### Your assignment
Below are the records. Retype exactly the lines between the lines holding "normal: 8.258 Å" and "closest atom–atom distance: 2.415 Å", inclusive.

** Opening Data for processing block **

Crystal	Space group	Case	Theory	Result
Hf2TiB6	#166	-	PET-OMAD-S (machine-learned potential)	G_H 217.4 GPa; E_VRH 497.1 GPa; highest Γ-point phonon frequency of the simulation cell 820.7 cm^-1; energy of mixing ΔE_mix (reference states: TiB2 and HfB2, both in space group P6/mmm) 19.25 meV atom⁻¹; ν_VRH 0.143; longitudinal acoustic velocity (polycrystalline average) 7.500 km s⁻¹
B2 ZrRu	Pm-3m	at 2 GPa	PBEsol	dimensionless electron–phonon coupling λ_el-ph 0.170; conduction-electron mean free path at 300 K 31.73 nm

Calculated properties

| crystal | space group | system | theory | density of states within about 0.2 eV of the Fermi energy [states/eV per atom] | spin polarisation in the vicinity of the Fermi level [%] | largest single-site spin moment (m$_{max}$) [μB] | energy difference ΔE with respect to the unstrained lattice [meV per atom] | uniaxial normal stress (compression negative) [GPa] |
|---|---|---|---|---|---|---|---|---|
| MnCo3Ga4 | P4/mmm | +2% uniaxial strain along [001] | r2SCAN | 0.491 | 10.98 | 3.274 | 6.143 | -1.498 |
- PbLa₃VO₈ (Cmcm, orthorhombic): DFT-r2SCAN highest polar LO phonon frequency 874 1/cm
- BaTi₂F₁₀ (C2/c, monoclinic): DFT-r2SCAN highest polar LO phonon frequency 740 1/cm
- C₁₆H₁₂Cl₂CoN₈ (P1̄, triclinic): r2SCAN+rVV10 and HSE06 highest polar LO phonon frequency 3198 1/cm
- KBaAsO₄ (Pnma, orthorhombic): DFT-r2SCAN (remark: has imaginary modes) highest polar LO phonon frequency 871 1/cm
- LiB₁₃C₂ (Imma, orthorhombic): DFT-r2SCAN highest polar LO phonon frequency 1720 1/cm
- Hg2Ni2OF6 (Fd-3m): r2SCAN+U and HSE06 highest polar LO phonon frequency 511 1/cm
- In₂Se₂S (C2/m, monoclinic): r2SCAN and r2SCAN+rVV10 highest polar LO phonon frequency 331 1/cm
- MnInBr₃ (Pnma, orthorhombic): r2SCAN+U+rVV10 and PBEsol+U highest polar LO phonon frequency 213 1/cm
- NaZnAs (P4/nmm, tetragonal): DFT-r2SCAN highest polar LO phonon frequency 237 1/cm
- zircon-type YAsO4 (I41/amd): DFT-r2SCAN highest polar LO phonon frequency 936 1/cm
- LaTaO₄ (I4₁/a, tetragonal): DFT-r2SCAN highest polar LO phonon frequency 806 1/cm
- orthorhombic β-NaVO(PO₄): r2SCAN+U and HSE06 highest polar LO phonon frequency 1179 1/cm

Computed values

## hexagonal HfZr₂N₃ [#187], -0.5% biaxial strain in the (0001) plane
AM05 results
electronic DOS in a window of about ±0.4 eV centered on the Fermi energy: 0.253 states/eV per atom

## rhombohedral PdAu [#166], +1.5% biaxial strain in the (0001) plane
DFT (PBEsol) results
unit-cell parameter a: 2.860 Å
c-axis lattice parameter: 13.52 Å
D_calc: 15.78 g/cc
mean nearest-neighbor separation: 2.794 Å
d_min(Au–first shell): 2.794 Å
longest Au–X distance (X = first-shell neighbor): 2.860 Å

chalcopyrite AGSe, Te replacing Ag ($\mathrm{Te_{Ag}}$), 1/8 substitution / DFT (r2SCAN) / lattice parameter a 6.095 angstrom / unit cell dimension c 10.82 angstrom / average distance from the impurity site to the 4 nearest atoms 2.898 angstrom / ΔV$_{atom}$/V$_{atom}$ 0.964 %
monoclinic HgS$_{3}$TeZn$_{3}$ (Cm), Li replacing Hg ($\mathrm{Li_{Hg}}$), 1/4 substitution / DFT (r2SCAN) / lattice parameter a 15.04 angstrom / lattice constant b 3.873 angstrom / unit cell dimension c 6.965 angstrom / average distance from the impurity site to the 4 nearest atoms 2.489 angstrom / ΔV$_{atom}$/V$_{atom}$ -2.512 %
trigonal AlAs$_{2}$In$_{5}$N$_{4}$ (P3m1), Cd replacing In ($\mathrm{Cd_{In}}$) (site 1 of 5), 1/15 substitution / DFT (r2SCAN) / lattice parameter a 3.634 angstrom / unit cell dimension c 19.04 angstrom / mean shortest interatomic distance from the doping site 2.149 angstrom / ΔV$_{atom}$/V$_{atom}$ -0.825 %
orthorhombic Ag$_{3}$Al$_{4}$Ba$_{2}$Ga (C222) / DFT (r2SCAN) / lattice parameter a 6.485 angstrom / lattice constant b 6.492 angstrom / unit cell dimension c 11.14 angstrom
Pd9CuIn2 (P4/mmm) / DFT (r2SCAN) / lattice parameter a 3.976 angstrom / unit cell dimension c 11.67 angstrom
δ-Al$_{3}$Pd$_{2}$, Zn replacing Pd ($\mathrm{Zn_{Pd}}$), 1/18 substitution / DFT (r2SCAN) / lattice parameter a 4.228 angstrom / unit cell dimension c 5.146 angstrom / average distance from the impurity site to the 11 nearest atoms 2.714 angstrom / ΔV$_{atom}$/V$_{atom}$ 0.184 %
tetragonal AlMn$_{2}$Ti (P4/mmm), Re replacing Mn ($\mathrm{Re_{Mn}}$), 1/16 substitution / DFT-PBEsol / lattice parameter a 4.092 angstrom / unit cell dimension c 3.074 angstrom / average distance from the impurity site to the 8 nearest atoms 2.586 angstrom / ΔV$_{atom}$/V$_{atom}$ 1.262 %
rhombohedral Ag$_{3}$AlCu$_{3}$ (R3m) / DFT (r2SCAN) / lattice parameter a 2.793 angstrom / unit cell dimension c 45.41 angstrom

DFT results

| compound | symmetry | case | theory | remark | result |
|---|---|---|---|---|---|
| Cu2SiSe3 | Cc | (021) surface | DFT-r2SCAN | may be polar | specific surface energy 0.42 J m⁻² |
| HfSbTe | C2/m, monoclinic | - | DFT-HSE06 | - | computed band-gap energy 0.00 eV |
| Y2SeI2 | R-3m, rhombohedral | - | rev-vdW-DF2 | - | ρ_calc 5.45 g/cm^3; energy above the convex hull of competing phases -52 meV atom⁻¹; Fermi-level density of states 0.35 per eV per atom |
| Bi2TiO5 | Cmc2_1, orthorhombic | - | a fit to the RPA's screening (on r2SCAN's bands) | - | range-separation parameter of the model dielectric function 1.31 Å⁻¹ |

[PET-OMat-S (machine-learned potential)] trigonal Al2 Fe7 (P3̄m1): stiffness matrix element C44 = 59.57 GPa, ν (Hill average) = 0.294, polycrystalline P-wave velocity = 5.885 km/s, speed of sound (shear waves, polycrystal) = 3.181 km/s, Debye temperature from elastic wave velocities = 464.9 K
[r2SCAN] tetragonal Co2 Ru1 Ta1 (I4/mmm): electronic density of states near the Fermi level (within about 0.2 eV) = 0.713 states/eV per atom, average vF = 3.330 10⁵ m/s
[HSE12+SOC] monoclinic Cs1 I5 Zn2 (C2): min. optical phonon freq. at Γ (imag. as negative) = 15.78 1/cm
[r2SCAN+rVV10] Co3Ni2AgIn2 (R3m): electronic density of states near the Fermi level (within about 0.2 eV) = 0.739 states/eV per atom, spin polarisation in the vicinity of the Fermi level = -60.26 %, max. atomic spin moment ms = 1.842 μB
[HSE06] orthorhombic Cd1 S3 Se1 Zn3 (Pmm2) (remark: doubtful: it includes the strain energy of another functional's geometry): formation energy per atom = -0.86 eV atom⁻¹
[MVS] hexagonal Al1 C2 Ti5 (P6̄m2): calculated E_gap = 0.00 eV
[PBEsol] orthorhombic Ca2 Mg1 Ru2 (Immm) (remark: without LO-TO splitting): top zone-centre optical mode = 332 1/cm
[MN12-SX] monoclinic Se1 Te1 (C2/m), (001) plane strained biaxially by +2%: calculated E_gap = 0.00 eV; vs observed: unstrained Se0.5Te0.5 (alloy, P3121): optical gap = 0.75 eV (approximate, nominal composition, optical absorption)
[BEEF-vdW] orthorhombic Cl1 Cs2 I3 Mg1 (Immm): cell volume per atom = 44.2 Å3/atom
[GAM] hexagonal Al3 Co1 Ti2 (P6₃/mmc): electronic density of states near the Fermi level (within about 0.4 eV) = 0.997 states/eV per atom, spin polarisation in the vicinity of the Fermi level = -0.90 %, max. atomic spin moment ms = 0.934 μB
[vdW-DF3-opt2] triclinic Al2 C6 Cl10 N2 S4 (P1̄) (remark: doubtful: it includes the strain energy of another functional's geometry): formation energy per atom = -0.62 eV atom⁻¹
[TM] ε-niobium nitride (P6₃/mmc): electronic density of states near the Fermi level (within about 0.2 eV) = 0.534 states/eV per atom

** Closing Data for processing block **
** Opening Data for processing block **

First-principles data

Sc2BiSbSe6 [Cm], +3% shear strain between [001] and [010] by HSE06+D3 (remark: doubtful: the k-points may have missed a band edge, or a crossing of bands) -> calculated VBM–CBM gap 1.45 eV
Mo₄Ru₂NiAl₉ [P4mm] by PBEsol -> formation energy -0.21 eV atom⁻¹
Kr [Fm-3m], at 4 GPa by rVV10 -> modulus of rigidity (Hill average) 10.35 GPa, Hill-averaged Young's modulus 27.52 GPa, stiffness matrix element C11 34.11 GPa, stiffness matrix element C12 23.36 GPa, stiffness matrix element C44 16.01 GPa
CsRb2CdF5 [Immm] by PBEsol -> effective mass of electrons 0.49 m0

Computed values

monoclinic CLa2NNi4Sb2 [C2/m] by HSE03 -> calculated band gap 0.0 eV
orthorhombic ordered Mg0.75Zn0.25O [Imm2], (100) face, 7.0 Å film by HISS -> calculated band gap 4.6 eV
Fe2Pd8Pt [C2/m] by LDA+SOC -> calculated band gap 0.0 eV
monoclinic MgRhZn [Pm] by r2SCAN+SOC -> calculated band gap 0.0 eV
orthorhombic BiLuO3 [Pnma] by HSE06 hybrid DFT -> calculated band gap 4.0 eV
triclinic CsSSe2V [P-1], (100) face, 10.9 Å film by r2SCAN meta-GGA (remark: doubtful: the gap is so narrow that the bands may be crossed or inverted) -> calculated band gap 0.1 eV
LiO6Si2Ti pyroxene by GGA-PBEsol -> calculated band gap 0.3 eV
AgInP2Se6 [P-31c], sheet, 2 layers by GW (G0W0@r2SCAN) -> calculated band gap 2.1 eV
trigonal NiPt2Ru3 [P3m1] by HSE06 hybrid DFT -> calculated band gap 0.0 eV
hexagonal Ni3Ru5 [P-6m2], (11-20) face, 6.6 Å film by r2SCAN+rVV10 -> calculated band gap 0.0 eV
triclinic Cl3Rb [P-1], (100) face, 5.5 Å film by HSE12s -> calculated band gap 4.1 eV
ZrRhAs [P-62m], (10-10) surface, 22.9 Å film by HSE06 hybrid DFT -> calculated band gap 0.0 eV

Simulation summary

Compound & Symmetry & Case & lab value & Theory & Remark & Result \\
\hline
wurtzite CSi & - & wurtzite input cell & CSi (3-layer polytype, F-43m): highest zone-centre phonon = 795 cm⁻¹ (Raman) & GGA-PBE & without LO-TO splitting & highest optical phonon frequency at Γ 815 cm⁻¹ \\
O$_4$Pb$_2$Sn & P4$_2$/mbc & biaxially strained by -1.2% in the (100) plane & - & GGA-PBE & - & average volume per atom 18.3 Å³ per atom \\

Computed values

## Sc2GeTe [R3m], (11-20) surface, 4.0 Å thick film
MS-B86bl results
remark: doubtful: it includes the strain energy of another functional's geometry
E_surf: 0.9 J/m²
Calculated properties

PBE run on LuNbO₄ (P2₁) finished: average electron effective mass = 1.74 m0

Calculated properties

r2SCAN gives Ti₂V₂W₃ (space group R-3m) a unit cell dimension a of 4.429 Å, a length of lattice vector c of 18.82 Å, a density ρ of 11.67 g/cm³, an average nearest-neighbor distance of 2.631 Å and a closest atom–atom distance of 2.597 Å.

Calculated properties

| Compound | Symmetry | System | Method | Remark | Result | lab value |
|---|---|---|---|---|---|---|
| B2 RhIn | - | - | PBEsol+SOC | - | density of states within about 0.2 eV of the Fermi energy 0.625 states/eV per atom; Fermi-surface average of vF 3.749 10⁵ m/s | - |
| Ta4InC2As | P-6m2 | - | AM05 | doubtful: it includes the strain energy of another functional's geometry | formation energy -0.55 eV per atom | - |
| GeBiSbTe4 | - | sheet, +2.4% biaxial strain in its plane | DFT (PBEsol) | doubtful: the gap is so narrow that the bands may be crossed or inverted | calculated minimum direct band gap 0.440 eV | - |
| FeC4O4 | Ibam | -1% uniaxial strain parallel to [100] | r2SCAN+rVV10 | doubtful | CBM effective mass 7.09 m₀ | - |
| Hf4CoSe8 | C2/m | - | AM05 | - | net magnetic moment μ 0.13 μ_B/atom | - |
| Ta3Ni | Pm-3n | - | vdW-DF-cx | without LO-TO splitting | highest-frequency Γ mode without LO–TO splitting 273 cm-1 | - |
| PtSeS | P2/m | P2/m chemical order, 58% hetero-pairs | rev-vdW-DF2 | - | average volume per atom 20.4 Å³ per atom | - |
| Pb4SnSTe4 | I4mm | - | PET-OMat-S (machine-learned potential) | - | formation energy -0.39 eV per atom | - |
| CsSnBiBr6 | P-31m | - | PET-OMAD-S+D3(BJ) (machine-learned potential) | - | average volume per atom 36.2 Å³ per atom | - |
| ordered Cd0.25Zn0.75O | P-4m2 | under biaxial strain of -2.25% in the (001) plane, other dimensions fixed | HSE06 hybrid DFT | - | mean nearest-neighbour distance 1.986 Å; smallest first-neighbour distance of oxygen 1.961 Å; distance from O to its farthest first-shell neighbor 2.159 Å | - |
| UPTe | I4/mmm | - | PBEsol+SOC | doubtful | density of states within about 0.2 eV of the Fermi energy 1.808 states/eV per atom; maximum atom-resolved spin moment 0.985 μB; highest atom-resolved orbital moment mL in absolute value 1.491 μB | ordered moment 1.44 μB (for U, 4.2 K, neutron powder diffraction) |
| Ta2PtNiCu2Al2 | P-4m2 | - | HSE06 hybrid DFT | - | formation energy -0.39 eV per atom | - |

** Closing Data for processing block **
** Opening Data for processing block **

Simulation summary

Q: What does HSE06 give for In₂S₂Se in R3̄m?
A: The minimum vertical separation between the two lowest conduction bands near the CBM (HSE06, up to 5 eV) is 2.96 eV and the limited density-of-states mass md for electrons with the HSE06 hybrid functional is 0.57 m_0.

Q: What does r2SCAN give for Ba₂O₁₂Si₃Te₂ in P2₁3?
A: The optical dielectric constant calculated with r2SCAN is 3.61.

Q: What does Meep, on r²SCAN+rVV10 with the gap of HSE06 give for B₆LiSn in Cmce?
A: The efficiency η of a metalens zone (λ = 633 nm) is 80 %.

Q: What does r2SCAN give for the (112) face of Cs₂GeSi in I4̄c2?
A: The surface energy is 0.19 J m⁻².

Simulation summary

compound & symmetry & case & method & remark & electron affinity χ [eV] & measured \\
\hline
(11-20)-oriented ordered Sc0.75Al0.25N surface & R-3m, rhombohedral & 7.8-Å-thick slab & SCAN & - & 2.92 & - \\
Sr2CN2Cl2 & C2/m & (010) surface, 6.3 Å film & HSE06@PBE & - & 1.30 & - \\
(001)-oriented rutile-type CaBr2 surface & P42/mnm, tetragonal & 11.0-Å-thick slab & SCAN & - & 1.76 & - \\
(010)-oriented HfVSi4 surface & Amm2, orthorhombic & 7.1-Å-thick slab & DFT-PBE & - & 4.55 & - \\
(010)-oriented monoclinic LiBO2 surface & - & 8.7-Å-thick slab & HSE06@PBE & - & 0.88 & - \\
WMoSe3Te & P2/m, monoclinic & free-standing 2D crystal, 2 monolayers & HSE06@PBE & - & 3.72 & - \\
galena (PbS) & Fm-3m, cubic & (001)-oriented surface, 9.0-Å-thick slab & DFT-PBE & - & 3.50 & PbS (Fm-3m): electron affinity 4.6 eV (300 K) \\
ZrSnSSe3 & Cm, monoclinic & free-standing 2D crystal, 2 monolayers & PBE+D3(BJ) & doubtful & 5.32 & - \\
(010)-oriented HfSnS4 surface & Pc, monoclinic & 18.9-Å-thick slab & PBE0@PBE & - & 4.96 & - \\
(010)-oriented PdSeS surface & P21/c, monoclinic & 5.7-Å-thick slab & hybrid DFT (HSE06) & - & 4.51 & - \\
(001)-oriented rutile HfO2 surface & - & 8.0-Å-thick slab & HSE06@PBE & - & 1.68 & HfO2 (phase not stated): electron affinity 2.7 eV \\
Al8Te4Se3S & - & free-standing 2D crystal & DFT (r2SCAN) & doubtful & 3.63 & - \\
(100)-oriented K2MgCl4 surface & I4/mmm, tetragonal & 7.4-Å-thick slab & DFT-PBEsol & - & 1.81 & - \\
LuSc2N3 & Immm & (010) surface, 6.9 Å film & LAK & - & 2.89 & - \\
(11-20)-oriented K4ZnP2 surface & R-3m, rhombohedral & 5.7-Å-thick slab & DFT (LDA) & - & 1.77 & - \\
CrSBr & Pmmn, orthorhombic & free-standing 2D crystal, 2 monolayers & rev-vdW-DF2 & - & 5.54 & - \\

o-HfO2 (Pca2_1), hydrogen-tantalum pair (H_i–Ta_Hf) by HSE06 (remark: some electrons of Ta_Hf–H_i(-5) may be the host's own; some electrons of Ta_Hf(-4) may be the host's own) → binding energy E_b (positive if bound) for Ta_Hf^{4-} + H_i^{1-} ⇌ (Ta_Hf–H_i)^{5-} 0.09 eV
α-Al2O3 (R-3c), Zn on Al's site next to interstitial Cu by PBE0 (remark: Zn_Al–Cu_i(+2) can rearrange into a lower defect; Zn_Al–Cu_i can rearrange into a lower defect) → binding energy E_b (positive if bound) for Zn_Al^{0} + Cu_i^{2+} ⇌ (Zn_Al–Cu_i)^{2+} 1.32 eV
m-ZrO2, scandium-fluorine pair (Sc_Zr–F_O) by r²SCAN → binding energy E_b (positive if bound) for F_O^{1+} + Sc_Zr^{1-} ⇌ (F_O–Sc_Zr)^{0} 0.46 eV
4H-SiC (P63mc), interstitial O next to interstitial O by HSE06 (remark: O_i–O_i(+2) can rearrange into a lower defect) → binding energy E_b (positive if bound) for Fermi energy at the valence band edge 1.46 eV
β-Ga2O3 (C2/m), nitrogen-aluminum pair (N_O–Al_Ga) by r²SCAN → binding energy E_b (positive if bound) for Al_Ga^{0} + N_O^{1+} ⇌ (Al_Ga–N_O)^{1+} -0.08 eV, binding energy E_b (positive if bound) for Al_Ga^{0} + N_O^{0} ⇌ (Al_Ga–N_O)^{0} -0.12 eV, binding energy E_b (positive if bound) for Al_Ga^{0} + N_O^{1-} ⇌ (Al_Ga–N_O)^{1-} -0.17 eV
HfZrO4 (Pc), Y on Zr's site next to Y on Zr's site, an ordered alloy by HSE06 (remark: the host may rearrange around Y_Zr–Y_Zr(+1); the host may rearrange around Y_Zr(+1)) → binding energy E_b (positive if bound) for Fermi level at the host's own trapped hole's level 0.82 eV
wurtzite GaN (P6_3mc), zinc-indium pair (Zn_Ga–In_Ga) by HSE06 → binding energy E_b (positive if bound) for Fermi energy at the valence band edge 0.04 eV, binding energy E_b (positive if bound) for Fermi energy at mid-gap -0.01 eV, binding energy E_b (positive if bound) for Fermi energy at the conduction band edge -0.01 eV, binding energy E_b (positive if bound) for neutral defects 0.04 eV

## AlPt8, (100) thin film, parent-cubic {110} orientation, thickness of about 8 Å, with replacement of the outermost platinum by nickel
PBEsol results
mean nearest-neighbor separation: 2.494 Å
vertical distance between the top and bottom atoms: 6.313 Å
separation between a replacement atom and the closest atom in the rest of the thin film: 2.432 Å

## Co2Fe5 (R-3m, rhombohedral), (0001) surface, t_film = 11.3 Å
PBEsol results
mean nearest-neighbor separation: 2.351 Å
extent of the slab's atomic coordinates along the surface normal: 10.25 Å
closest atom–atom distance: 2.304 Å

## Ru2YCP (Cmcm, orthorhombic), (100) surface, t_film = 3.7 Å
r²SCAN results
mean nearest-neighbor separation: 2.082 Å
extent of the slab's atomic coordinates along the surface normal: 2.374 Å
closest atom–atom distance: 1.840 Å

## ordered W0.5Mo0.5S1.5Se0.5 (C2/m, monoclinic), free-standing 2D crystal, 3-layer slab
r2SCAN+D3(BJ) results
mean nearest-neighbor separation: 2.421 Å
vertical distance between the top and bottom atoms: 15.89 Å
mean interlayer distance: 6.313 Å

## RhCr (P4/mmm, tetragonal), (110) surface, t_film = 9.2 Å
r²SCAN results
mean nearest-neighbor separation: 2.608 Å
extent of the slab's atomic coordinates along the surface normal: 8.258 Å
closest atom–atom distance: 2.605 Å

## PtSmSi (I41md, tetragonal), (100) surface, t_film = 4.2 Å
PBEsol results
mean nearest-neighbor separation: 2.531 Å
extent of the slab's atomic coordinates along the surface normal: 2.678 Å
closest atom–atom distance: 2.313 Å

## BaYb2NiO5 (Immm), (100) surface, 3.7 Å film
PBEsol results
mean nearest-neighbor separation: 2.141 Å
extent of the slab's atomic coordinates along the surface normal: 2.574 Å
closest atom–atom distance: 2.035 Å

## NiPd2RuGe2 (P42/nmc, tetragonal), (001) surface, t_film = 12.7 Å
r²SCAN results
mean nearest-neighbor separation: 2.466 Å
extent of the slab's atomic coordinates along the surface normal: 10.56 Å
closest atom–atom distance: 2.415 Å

** Closing Data for processing block **

### Answer below
extent of the slab's atomic coordinates along the surface normal: 8.258 Å
closest atom–atom distance: 2.605 Å

## PtSmSi (I41md, tetragonal), (100) surface, t_film = 4.2 Å
PBEsol results
mean nearest-neighbor separation: 2.531 Å
extent of the slab's atomic coordinates along the surface normal: 2.678 Å
closest atom–atom distance: 2.313 Å

## BaYb2NiO5 (Immm), (100) surface, 3.7 Å film
PBEsol results
mean nearest-neighbor separation: 2.141 Å
extent of the slab's atomic coordinates along the surface normal: 2.574 Å
closest atom–atom distance: 2.035 Å

## NiPd2RuGe2 (P42/nmc, tetragonal), (001) surface, t_film = 12.7 Å
r²SCAN results
mean nearest-neighbor separation: 2.466 Å
extent of the slab's atomic coordinates along the surface normal: 10.56 Å
closest atom–atom distance: 2.415 Å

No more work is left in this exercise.